While all is not quite well at Lawnside, it turns out that residents are not being exploited by staff. The one actual murderer was a resident’s family member, and the situation is just sad. And the thief was another resident. Tired of being pretty much confined to Lawnside but unable to afford regular meals out or taxis to the pub, he steals his fellow residents’ valuables and sells them as if they were his own. While this is shown to be a bit silly and could easily have been played as a joke, the show clearly portrays the situation as having been brought about by the character’s circumstances. He worked as a chauffeur, didn’t have significant savings, and has bills, so even small luxuries are struggles. That he obtains them through theft certainly isn’t condoned, but the show treats him with understanding.
In Season 6’s “A Talent for Life,” one of the two central murder victims is an older adult. Isobel Hewitt loves driving fast cars, and she was accustomed to living a luxurious lifestyle. As she aged, however, she ran out of funds and had to rely on family. When she and a friend are murdered while fly fishing, Barnaby first suspects that another friend killed her to get his hands on her assets. After he learns that she is no longer wealthy, he no longer worries about theft, but he does suspect her hypercritical relatives, who constantly complained that Isobel wouldn’t reduce her expenses.

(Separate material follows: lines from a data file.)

Simulation summary

Q: What does r²SCAN give for Mg2HgZn2Se5 in I-4m2, no. 119?
A: The theoretical lowest direct band-gap energy E_dir is 1.405 eV.

Q: What does GGA-PBEsol give for La4PtAu3Ge8 in Cm, no. 8?
A: The heat of formation is -0.78 eV per atom.

Q: What does r2SCAN+rVV10 give for a neutral Te-on-Pd antisite defect (site 3 of 5) in CrPd14Te in P4/mmm, no. 123 (32-atom cell) (remark: doubtful)?
A: The cell spin magnetic moment is 6.608 μB.

Q: What does HSE06 give for TaWC2 in P-6m2, no. 187?
A: The theoretical bandgap is 0.00 eV.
Computed values

r²SCAN+D3(BJ) run on C6H12O2 (P-1) (remark: doubtful: the cell isn't fully relaxed) finished: calculated energy gap = 5.79 eV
First-principles data

- Pt-Ni compound PtNi2 (Cmmm): MACE-MPA-0 (machine-learned potential) enthalpy of formation -0.07 eV atom⁻¹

rev-vdW-DF2 gives cubic RbGeBr3 (Pm-3m) a volumetric mass density of 3.99 g cm⁻³ and an energy relative to competing phases of 25 meV/atom.
DFT (PBE) predicts that CuK₄As₂ (R-3m, rhombohedral) has a calculated E_g of 0.00 eV.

Simulation summary

Task: estimate the rev-vdW-DF2 result for trigonal Mg2Al2Se3Te2 (P-3m1).
Answer: calculated energy band gap 1.7 eV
First-principles data

r²SCAN gives alpha-osmium tetraphosphide (010) (14.0 Å thick layer) a conduction band minimum below the vacuum level of 5.0 eV. LDA predicts that ordered In0.25Al0.75As (11-20) (space group P3m1) (4.1 Å thick layer) has a conduction band minimum below the vacuum level of 3.7 eV. GGA-PBEsol predicts that RuSeTe (001) (space group P213) (12.3 Å thick layer) has a conduction band minimum below the vacuum level of 4.5 eV. AM05 gives the (010) surface of InAl2As3 (space group Cc) (12.3 Å film) a conduction band minimum below the vacuum level of 3.9 eV. HSE gives the (100) surface of FrRb4H5 (space group Immm) (8.5 Å film) a conduction band minimum below the vacuum level of 0.7 eV. GGA-PBEsol gives beta-lanthanum disulfide (100) (4.0 Å thick layer) a conduction band minimum below the vacuum level of 3.6 eV. r2SCAN+D4 predicts that Ba2BiSbO6 (010) (space group C2/m) (6.0 Å thick layer) has a conduction band minimum below the vacuum level of 2.5 eV. r²SCAN gives CsYbS2 (11-20) (space group R-3m) (7.9 Å thick layer) (remark: 4f levels left out) a conduction band minimum below the vacuum level of 1.5 eV. GGA-PBEsol gives niobium nitride (110) (space group I41md) (6.1 Å thick layer) a conduction band minimum below the vacuum level of 2.9 eV. optPBE-vdW predicts that a (010)-oriented slab of TlCdSb (thickness ≈ 10 Å) has a conduction band minimum below the vacuum level of 4.0 eV. LDA gives a 2D sheet of yttrium iodide a conduction band minimum below the vacuum level of 4.1 eV. r²SCAN predicts that InSiO3 (11-20) (space group P-31m) (7.1 Å thick layer) has a conduction band minimum below the vacuum level of 4.5 eV.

{"formula": "niobium chromium carbide (NbCr₄C₃)", "sg": "R-3m, no. 166", "xc": "r2SCAN meta-GGA", "formation energy from the elements [eV per atom]": -0.12}
{"formula": "PdTa2O7", "sg": "C2221", "xc": "r²SCAN+rVV10", "formation energy from the elements [eV per atom]": -2.31}
{"formula": "manganese rhodium silicide (MnRhSi)", "sg": "Pnma, no. 62", "xc": "r2SCAN meta-GGA", "formation energy from the elements [eV per atom]": -0.72}
{"formula": "lanthanum copper arsenide (La₅Cu₂As)", "sg": "P2₁/c, no. 14", "case": "no spin", "xc": "r2SCAN meta-GGA", "formation energy from the elements [eV per atom]": -0.46}
{"formula": "magnesium gallium titanium oxide (MgGa₂TiO₆)", "sg": "Pna2₁, no. 33", "xc": "r²SCAN+rVV10", "formation energy from the elements [eV per atom]": -2.72}
{"formula": "yttrium carbide (Y₅C)", "sg": "I4/m, no. 87", "xc": "r2SCAN meta-GGA", "formation energy from the elements [eV per atom]": -0.15}
{"formula": "Ti-Mo-Fe compound Ti₂MoFe₆", "sg": "R-3m, no. 166", "xc": "DFT (PBEsol)", "formation energy from the elements [eV per atom]": -0.21}
{"formula": "YMn3Ga2", "sg": "P6/mmm", "xc": "r2SCAN meta-GGA", "formation energy from the elements [eV per atom]": -0.35}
Simulation summary

Calculations on Ca2PH (P-3m1) with PET-MAD-S 1.6 (machine-learned potential) yield a cell volume per atom of 23.7 A^3/atom.
With GFN1-xTB (tight binding), we obtain for Al6P5As (P-4m2) a C44 of 47.06 GPa, a polycrystalline Poisson's ratio ν (Hill average) of 0.278, an empirically estimated Vickers hardness of 5.459 GPa, a v_L (polycrystal) of 6.826 km s⁻¹, a transverse wave speed c_T in a polycrystalline solid of 3.784 km s⁻¹ and a Debye temperature Θ_D from the average sound velocity of 451.6 K.
With rSCAN, we obtain for VRuIrGa (F-43m) a cell volume per atom of 13.6 A^3/atom.
With PET-OMat-S (machine-learned potential), we obtain for Ru3AgNi2 (P3m1) a cell volume per atom of 13.6 A^3/atom.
Calculated properties

Crystal & Space group & System & Functional & Ead of O using RPBE [eV] & *OH adsorption energy ΔE from RPBE [eV] & RPBE adsorption energy of O relative to that of OH [eV] \\
\hline
Sc5SiTe4 & I4/m, tetragonal & (001) slab & RPBE & -1.31 & -1.19 & -0.13 \\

We ran HSE12s on Pt3GeSi2 (space group C222) (remark: doubtful) and found that its calculated VBM–CBM gap is 0.00 eV.
We ran PBEsol+SOC on manganese(II) metasilicate (space group R-3) and found that its total magnetic moment per atom is 0.00 μB per atom.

Simulation summary

1. CuAu-ordered copper indium sulfide, Ga dopant on an In site (GaIn), substitution level 1/8: LDA (remark: doubtful: it includes the strain energy of another functional's geometry) substitution energy E_sub -0.38 eV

In “A Talent for Life,” the murder has less to do with Isobel’s age than with how she treated people. She was fun, but she wasn’t always kind, and that ultimately came back to haunt her. But her money problems are real problems, and they are caused in part by her age. In general, Midsomer Murders suggests that it’s unrealistic and unfair to expect seniors to live in poverty just because they are no longer able to work. At the same time, it shows how older adults are particularly vulnerable to fraud and theft that have the potential to leave them even more impoverished. At the same time, it lets older adults be human. Like everybody on Midsomer Murders, seniors frequently have agendas, and they’re as flawed as younger characters. Seniors can be victims, the show suggests, and they’re uniquely vulnerable in some ways, but they don’t stop being who they are just because they’ve aged. This commentary is subtle and occasional, but the show definitely has a clear point of view on aging.